I’m re-reading Bujold’s Vorkosigan saga again, and dammit, every damn time Miles has an unplanned seizure, a helpful person shoves something- a pen, a wallet, anything to hand- in his mouth, and that’s presented as the right thing to do. Gaaah. Even a basic first aid class teaches you Not To Do that.

Have you got a favourite book, or series, where there’s just one niggling little annoying line or concept that brings you out of it every time?

There is a series of books by Claire North about a mad scientist/special constable. The trouble is, much of what he does is really nuts. For example, at one point he requires the financial records of an orphanage. Instead of officially showing up with a couple of policemen and demanding the books, what he does in the novel is have his minions distract the manager with some bullshit while he burns through the door lock with acid(!!) (instead of using the perfectly good set of lockpicks he has on him and uses in a later scene), breaks into the desk, steals the evidence, and runs away.

Yup, Drake’s Belisarius series. Rough outline, General Belesarius is given a small gem called Aide who popped back from like 100 million years in the future to combat an enemy equivalent sent back to change history.
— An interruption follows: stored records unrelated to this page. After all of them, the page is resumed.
Computed values

ordered Mg₀.₂₅Zn₀.₇₅O in Cm, #8, (010) surface plane, 6.5 Å film | DFT (r2SCAN) | ionization energy: 6.12 eV
cesium dichloroiodide in R-3m, #166, (11-20) surface plane, 6.0 Å film | DFT (LDA) | ionization energy: 6.17 eV
vacancy-ordered double perovskite cesium hexachlorostannate, (110) surface plane, 3.7 Å film | PBEsol+D3(BJ) | ionization energy: 6.65 eV
AlAs₂Ga₂Sb in I-4m2, #119, (100) surface plane, 8.4 Å film | PBE+D3(BJ) | ionization energy: 4.77 eV
ordered GaP₀.₅As₀.₂₅Sb₀.₂₅ in R3m, #160, (11-20) surface plane, 4.1 Å film | DFT (r2SCAN) | ionization energy: 5.52 eV
zirconium diselenide in P2₁/c, #14, (100) surface plane, 19.2 Å film | hybrid DFT (HSE06) | ionization energy: 5.97 eV [measured: ZrSe2 (P-3m1): ionisation energy 6.12 eV (single crystal, (001) face, photoemission)]
ordered SrZr₀.₅Ti₀.₅O₃ in I4/m, #87, (100) surface plane, 8.5 Å film | DFT-PBE | ionization energy: 5.95 eV
KS₂Sb in C2/c, #15, (001) surface plane, 8.9 Å film | PBE+D3(BJ) | ionization energy: 4.74 eV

Aide has effectively encyclopedia knowledge of history, but no real understanding of human nature because he is more or less a silicone intelligence.
So Belisarius needs to bootstrap the Byzantine Empire of Justinian to be able to fight the Malwa Empire, who is roughly Renaisance level [they have early guns, gunpowder and not well built rockets, think fireworks]
Sweet freaking god - I could bootstrap from treadle powered wood lathes to at least able to machine iron and base steel - Aide knows where to find the right minerals and ores to make more modern alloys, and a lot of the intermediate industrial processes, and he can project ‘memories’ like footage of Soviet Katyusha rocket trucks to give an idea of possible equipment …
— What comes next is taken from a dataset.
Computed values

[HSE06 on r²SCAN geometries] amorphous In-Ga-Zn oxide (In:Ga:Zn = 4:2:3), O atom (bonded to 2 In and 2 Zn; 3.13 Å from the defect) at an O vacancy (charge 0; the missing O was bonded to 1 In, 1 Ga and 1 Zn; nearest metals Ga at 1.6 Å, Zn at 1.7 Å, In at 2.3 Å, In at 3.0 Å and Zn at 3.1 Å) (remark: such values missed their lab check; a learned potential made the glass): quadrupole coupling C_Q of ¹⁷O = -3.12 MHz
[rev-vdW-DF2] the reaction cyclo[CCCH2CH2CCH(O)CH2CH2]* + O* → cyclo[CCCH2CH2CH(O)CCHCH2]* + OH* on Ir(211): C-H distance in the transition state (breaking bond) = 1.43 Å, H-O distance in the transition state (forming bond) = 1.33 Å, magnitude of the transition state's imaginary frequency (rigid slab) = 1683 cm-1, net Bader charge on the adsorbate in the transition state = -1.40 e, zero-point correction to the forward barrier = -0.14 eV
[optB88-vdW//rev-vdW-DF2] the reaction Rh(EtCp)(cod)* → Rh(cyclo[C(CHCH3)CHCHCHCH])(cod)* + H* on Rh(111), cod: 1,5-cyclooctadiene (remark: the same calculation in rev-vdW-DF2 missed its lab check): activation barrier from the adsorbed reactant = 0.48 eV, energy of the transition state relative to the gas-phase reactant = -1.15 eV
[r2SCAN] N-doped Σ13 (431)[-111] symmetric tilt grain boundary in fcc Cu, replacing Cu at the grain-boundary plane, solute density 1/0.98 nm⁻² (remark: this method missed its lab check; the solute relaxes over 1 Å off that site): segregation energy from an interstitial site in bulk Cu (negative if bound) = -0.72 eV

Every time I end up reading the series I want to whack Drake with a brick and ask him why he never consulted an actual machinist as to what they would do to bootstrap to modern equipment [they have an issue with the idea of going from plain roughly cast bronze cannons to using a bastardized welded together collection of rods bound with rings as a cannon… when making a mill would NOT be that impossible when the inventor put in charge of coming up with the weaponry could be shown what was done in the future and how to bootstrap up to it.]